Scott Morrison has swatted away calls to sack the Liberal chairman of an economics committee accused of "highly unethical" behaviour.
The prime minister dismissed the Labor demands as an attempt to "throw mud" at the man giving retirees a voice.
Liberal MP Tim Wilson has led a series of town-hall style meetings across Australia seeking feedback on Labor's plans to scrap cash payments for excess franking credits.
Unusually, there are no formal witnesses scheduled for the hearings, with members of the public instead given three minutes each to speak.
It is also unusual for the committee to be investigating an opposition policy, rather than government legislation.
Hundreds of self-funded retirees have shared concerns about what the proposed changes might mean for their incomes.
Mr Wilson has been under fire for including a Liberal petition against the policy on a website promoting the committee's work and allowing his colleagues to hand out party membership forms at public hearings.

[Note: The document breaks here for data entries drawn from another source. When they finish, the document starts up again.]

Computed values

1. Cs2NiTe2 (#55), temperature: 600, bands: hse06, doping: 21: Boltzmann transport with scattering in proportion to the density of states (r2SCAN's bands fitted to HSE06's, with spin-orbit coupling) n-type Seebeck coefficient S (n = 10²¹ cm⁻³, T = 600 K, τ⁻¹ ∝ DOS) -155 uV/K, S (p-type, 10²¹ cm⁻³, 600 K, 1/τ ∝ DOS) 38 uV/K
2. BiCuO2 (#61): r2SCAN+U ρ_calc 6.97 g/cm³, ΔE vs. competing phases 94 meV atom⁻¹
3. NbTcN (#129): DFT (r2SCAN) formation enthalpy -0.9 eV per atom
4. Mg6SnO3 (#164): DFT (r2SCAN) bulk modulus K 81 GPa
5. LaZn10Al (#141): DFT (r2SCAN) formation enthalpy -0.3 eV per atom
6. Nd3Ga5O12 (#230): hybrid DFT (HSE06) (remark: 4f levels left out) calculated minimum direct energy gap 4.95 eV
7. CrVO3 (#161): r2SCAN+U formation enthalpy -2.4 eV per atom
8. (001)-oriented Ta2VRe2 surface (#63): DFT (r2SCAN) surface energy 3.2 J m-2
9. Bi2Ge3Te6 (R-3m): r2SCAN+rVV10 bulk modulus K 37 GPa
10. Rh3PbBiS2 (R-3m): DFT (r2SCAN) (remark: the magnetic order is undecided) largest site-resolved magnetic moment 0.17 μB, saturation magnetization 0.05 T, unsigned degree of spin polarisation at EF 13 %
11. KBiTi2O6 (#146): DFT (r2SCAN) ρ_calc 5.90 g/cm³, crystal binding energy relative to isolated atoms 5.60 eV per atom; vs observed: K0.5Bi0.5TiO3 (alloy, tetragonal, P4mm): density = 5.77 g/cm³ (ceramic, 298 K, X-ray density, powder XRD Rietveld)
12. ZnAlSbSe (Pmn21), (010) surface: r2SCAN+rVV10 IP 4.8 eV
13. Al2Mo3O12 (#60): DFT (r2SCAN) ρ_calc 3.42 g/cm³, ΔE vs. competing phases -28 meV atom⁻¹, crystal binding energy relative to isolated atoms 5.88 eV per atom
14. (111)-oriented SrNbO3 surface (#62): DFT (r2SCAN) surface energy 1.5 J m-2
15. (710)-oriented Sr3La4C14 surface (#71): DFT (r2SCAN) WF 2.3 eV
16. CaPt6O8 (Pm-3), (100) surface: DFT (r2SCAN) WF 3.6 eV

DFT results

AuMgSr6 (No. 38) / r²SCAN / mean atomic volume: 46.3 Å³/atom
β-K3AlF6 (I4/m) / r²SCAN / minimum aluminum–fluorine bond distance d_min: 1.78 Å / minimum potassium–fluorine bond distance d_min: 2.44 Å
AuRuBa2N (No. 123) / r2SCAN+rVV10 / reflectivity (450 nm): 34 % / reflectivity (550 nm): 46 % / reflectivity (633 nm): 52 % / reflectivity (650 nm): 52 %
FeCoNi4S8 (No. 216) / r²SCAN / log-log slope of magnetic moment versus volume: 1.62 / modulus of hydrostatic compression: 86.7 GPa
Li2Ge2O5 (No. 37) / r2SCAN + spin-orbit coupling / hole-band spin splitting: 0.00 meV / spin splitting ΔCB: 0.00 meV
TiZn2O4 (No. 12) / r2SCAN shifted to the HSE06 gap / zero-frequency electronic refractive index: 2.12 / electronic contribution to the dielectric constant: 4.48 / index of refraction at 589 nm: 2.19 / double refraction at long wavelengths: 0.079 / birefringence at 589 nm: 0.093 / νd: 22; vs experiment: TiZn2O4 (Fd-3m): refractive index 2.17 (at 589 nm)
GaLa4NTe (No. 63) / r2SCAN+rVV10 / Vzz at the Ga nucleus: -0.64 ×10²¹ V/m² / asymmetry parameter of the electric field gradient at Ga: 0.38 / magnitude of the Ga quadrupole coupling constant: 2.64 MHz / maximum gallium nuclear quadrupole resonance (NQR) frequency: 1.35 MHz / Vzz at the N nucleus: 3.31 ×10²¹ V/m² / asymmetry parameter of the electric field gradient at N: 0.07
WIn6MgO12 (No. 2) / r2SCAN+U / elastic stiffness constant C45: -8.0 GPa / elastic stiffness constant C46: -12.1 GPa / elastic stiffness constant C56: -6.8 GPa
RuMo4Zr9 (No. 194) / r²SCAN / ratio of absorption cross-section to particle volume for a small sphere suspended in water at wavelengths of 400 to 700 nm: 12 μm²/μm³ / ratio of absorption cross-section to particle volume for a small sphere suspended in water at wavelengths of 700 to 1350 nm: 3.6 μm²/μm³
IrCa2Li3O6 (No. 12) / r²SCAN / number of electrons in occupied 5d states per Ir atom: 6.4 / iridium 5d band centre (filled states only, valence band top at zero): -4.45 eV / number of electrons in occupied 2p states per O atom: 5.2 / oxygen 2p band centre (filled states only, valence band top at zero): -3.24 eV
ZnMgYLa (No. 99) / r²SCAN / minimum yttrium–zinc bond distance d_min: 3.03 Å / minimum lanthanum–zinc bond distance d_min: 3.28 Å / minimum yttrium–magnesium bond distance d_min: 3.32 Å
Y2C (No. 227) / r²SCAN / reflectance dip wavelength: 420 nm / minimum reflectance of the dip: 27 %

It has now been revealed Mr Wilson holds shares in a fund management firm leading the charge against Labor's changes and is related to its chairman.
Mr Wilson has confirmed he sought testimony from the high-profile fund manager.

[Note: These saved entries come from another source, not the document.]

Simulation summary

compound; symmetry; case; observed; theory; remark; result
Ta₃WCo₁₂; Im-3m, no. 229; -; -; r2SCAN; -; "largest atomic moment 0.74 μB; magnetisation 0.39 T; size of the spin polarisation at Fermi level 88 %; lead of parallel spins over the best other order 27 meV per magnetic atom"
MgBeSn₂P₄; I-4, no. 82; substitutional Ga impurity at the Sn site; -; derived from HSE06, and from the study of a defect (r2SCAN, against HSE06's band edges, with one trapped carrier's self-interaction removed); -; distance of the dopant's acceptor level from the nearer band edge 0.16 eV
Nb3Pd7Te2; Immm; (001) surface; -; RPBE; -; adsorption energy of H by RPBE -0.03 eV
Ba₂AsF; R-3m, no. 166; (0001)-oriented surface; -; r2SCAN+rVV10; -; "semilocal ionisation energy 2.49 eV; semilocal electron affinity 1.27 eV"
CaTaSbO₆; Pna2₁, no. 33; -; -; r2SCAN; -; volume 12 Å³ per atom
SrAu; Cmcm, no. 63; -; -; a learned potential, on slabs that it relaxed and DFT didn't; -; "mean surface energy of the equilibrium shape, from slabs that a learned potential relaxed and DFT didn't 0.69 J/m²; share of the equilibrium shape on its main form of face, from slabs that a learned potential relaxed and DFT didn't 45 %; flatness of the equilibrium shape, from slabs that a learned potential relaxed and DFT didn't 1.12; elongation of the equilibrium shape, from slabs that a learned potential relaxed and DFT didn't 1.04; sphericity of the equilibrium shape, from slabs that a learned potential relaxed and DFT didn't 0.92"
MoNiPd; Pmmn; -; -; r2SCAN; -; formation energy 0.0 eV per atom
Ag₇MnO₁₂; F-43m, no. 216; -; -; r2SCAN; -; "density 6.58 g/cm³; energy above competing phases 77 meV/atom; cohesive energy 3.21 eV/atom; states at Fermi level 0.45 per eV per atom"
Ti3(BO3)4; R-3; (0001) surface; -; r2SCAN+rVV10; -; "semilocal ionisation energy 8.23 eV; semilocal electron affinity 5.63 eV"
TiTc; Pm-3m, no. 221; (111)-oriented surface; -; r2SCAN; -; surface energy 2.9 J/m²
Zr₁₀Ta₇C₁₆O₂; P-3m1, no. 164; (0001)-oriented surface; -; r2SCAN; -; work function 5.2 eV
Cu₂Au₇; P-31m, no. 162; neutral Cu-site vacancy, Cu-rich chemical potentials; -; r2SCAN; -; formation energy 0.5 eV
Ti₂TaPbC₂; P6₃/mmc, no. 194; (0001)-oriented surface; -; r2SCAN; -; work function 4.6 eV
TiFeCo₂Sb₂; P-4m2, no. 115; -; -; r2SCAN; -; "shear modulus 68 GPa; Young's modulus 175 GPa"
BaAu2O4; Pnma; -; -; HSE06; -; computed least direct gap 3.82 eV
KNaSb(AsF₆)F₄; P1, no. 1; -; -; HSE06; -; "computed least direct gap 4.99 eV; computed band gap with spin-orbit coupling 4.91 eV"
MgZn₈As₂Se₆; Imm2, no. 44; -; -; r2SCAN+rVV10; -; "density 5.18 g/cm³; cohesive energy 2.88 eV/atom"
Mn₁₀RhPd₃₃I₂; Amm2, no. 38; -; -; r2SCAN; -; formation energy -0.3 eV per atom
SrHfO3; Pnma; -; formation enthalpy -3.697 eV/atom (298 K, Kubaschewski's thermochemical tables); r2SCAN+rVV10; -; formation energy -3.7 eV per atom
C₃AsN₃F₈; C2/c, no. 15; (111)-oriented surface; -; r2SCAN+rVV10; perhaps lowered by a distortion; surface energy 0.1 J/m²
Li₂₁Pd₁₆H₂₁; I4/mmm, no. 139; -; -; r2SCAN; -; "elongation of the equilibrium shape 1; flatness of the equilibrium shape 2.17; share of the equilibrium shape on its main form of face 53 %; mean surface energy of the equilibrium shape 0.53 J/m²; formation energy of a 5 nm particle -0.379 eV per atom; sphericity of the equilibrium shape 0.76"
MgNiIr₅CdB₂; P2/m, no. 10; (201)-oriented surface, slab: large; -; r2SCAN; -; "adsorption energy of H2O by r2SCAN -1.02 eV; adsorption energy of NH3 by r2SCAN -1.37 eV; adsorption energy of H2O less that of NH3 by r2SCAN 0.35 eV"
wurtzite AlN; P63mc; -; bulk modulus 202 GPa (wurtzite); LDA; -; bulk modulus 211 GPa
Zn2NCl; Pna21; -; -; r2SCAN+rVV10; -; bulk modulus 57 GPa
DFT results

When Fe3SrNa2K2P4O16 in P21/c is calculated with a learned potential, harmonic, on a structure that the potential relaxed and DFT didn't, the lowest Γ-point optical phonon frequency from a machine-learned potential (negative if imaginary) is 44 cm-1, the MLIP highest zone-center phonon frequency without the non-analytical correction is 1175 cm-1, the minimum phonon frequency over cell-doubling q-points with a machine-learned interatomic potential (negative values denote imaginary frequencies) is 42 cm-1, the imaginary soft-mode frequency from an ML potential (most negative value, 0 if none) is 0 cm-1, the maximum phonon frequency (machine-learning potential) is 1182 cm-1 and the average vibrational frequency calculated with a machine-learned force field is 427 cm-1.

formula & space group & theory & volume per atom [Å^3/atom] & experimental value \\
\hline
ScNaSeS & R3m & r²SCAN & 21.5 & - \\
Ta$_{4}$GeB$_{3}$ & P6$_{3}$/mmc & r²SCAN & 13.4 & - \\
Ba3Sr3Ag2Zn & Amm2 & r²SCAN & 40.2 & - \\
SnAu$_{4}$Ge$_{2}$ & C2/m & r²SCAN & 20.7 & - \\
aluminum oxyfluoride (AlOF) & Pmmn & r2SCAN+rVV10 & 9.7 & - \\
SnZn$_{4}$Ca$_{5}$ & P4/mmm & r²SCAN & 25.1 & - \\
HfHo$_{2}$Rb$_{2}$S$_{6}$ & C2/m & r2SCAN+rVV10 & 27.5 & - \\
Bi$_{3}$CeTl$_{3}$Se$_{8}$ & R-3m & r2SCAN+rVV10 & 31.1 & - \\
BeNa$_{2}$GeS$_{4}$ & I-4 & r²SCAN & 20.7 & - \\
InRu$_{2}$Sc & Cm & r²SCAN & 16.6 & - \\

The Sydney Morning Herald reports that some of the public hearings were timed to coincide with an investor roadshow by the fund manager, so that its members could protest the policy.
Labor's Matt Thistlethwaite said Mr Wilson must resign.

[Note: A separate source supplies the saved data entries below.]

Calculated properties

Task: estimate the MACE-MPA-0 (machine-learned potential) result for GaAlP2 (space group Pmc21) (+1.12% shear strain between [010] and [001]).
Answer: energy difference ΔE with respect to the unstrained lattice 0.296 meV/atom and τ$_{shear}$ 0.403 GPa

Task: estimate the GFN1-xTB (tight binding) result for In6GaP7 (space group R3m).
Answer: Voigt–Reuss–Hill shear modulus 26.44 GPa, E$_{VRH}$ 70.30 GPa, second-order elastic constant C$_{11}$ 106.8 GPa, second-order elastic constant C$_{12}$ 51.18 GPa, second-order elastic constant C$_{13}$ 45.76 GPa and second-order elastic constant C$_{33}$ 120.1 GPa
monoclinic ordered Sn0.5Ge0.5Te (Cm), Sn_Ge^{×} (site 3 of 4), 48 atoms per supercell, pure elements as reference by r²SCAN+SOC (remark: doubtful: it includes the strain energy of another functional's geometry) -> formation energy -0.42 eV
orthorhombic ZrCuGa (Imm2), Cu_Ga^{×}, 24 atoms per supercell, pure elements as reference by SOGGA (remark: doubtful: it includes the strain energy of another functional's geometry) -> formation energy 1.47 eV
orthorhombic ordered In0.5Ga0.5N (Amm2), Vac_N^{×} (site 4 of 5), 32 atoms per supercell, pure elements as reference by DFT (PBEsol) -> formation energy 2.71 eV
hexagonal Au6AgSn (P-6m2), Ag_i^{×}, 24 atoms per supercell, pure elements as reference by hybrid DFT (HSE06) (remark: doubtful: it includes the strain energy of another functional's geometry) -> formation energy 2.22 eV
Ra2CaPtO6 (Fm-3m), neutral Ca vacancy, 40-atom cell, from the pure elements by hybrid DFT (HSE06) (remark: doubtful: it includes the strain energy of another functional's geometry) -> formation energy 8.53 eV
Hf3Nb4C2N5 (Cm), neutral N vacancy (site 3 of 5), 42-atom cell, from the pure elements by DFT (r2SCAN) (remark: doubtful) -> formation energy 3.18 eV
Zr3FeAl3Si2 (P31m), neutral Si vacancy, 27-atom cell, from the pure elements by PET-OMat-S (machine-learned potential) -> formation energy 2.43 eV
SnSi8C (P1), neutral Sn interstitial, 30-atom cell, from the pure elements by PET-MAD-S 1.6 (machine-learned potential) -> formation energy 2.56 eV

"He has a massive conflict of interest as he's a shareholder in the company that is leading the charge in undermining this policy," Mr Thistlethwaite told reporters in Sydney.
Shadow treasurer Chris Bowen argued the prime minister must intervene if Mr Wilson refused.
"Tim Wilson has no choice but to resign and if he won't resign the prime minister should sack him," he said.
"This is a clear and fundamental breach of convention, of understanding and, frankly, of standing orders."
Mr Morrison was quick to dismiss their comments.
"The Labor Party aren't content with arrogantly dismissing thousands upon thousands, hundreds of thousands, of retirees around the country who they basically want to steal money from with higher taxes," he told reporters.
"Now they're going to throw mud at the person who's giving those retirees a voice."
The round of public hearings is believed to be costing taxpayers around $160,000.
"I think it's great that retirees all around the country have got a voice and they can bring forward their concerns in this forum," Mr Morrison said.
"That's what the parliament is supposed to be about, giving Australians a voice. Bill Shorten wants to shut them down, arrogantly dismiss them, and take their money."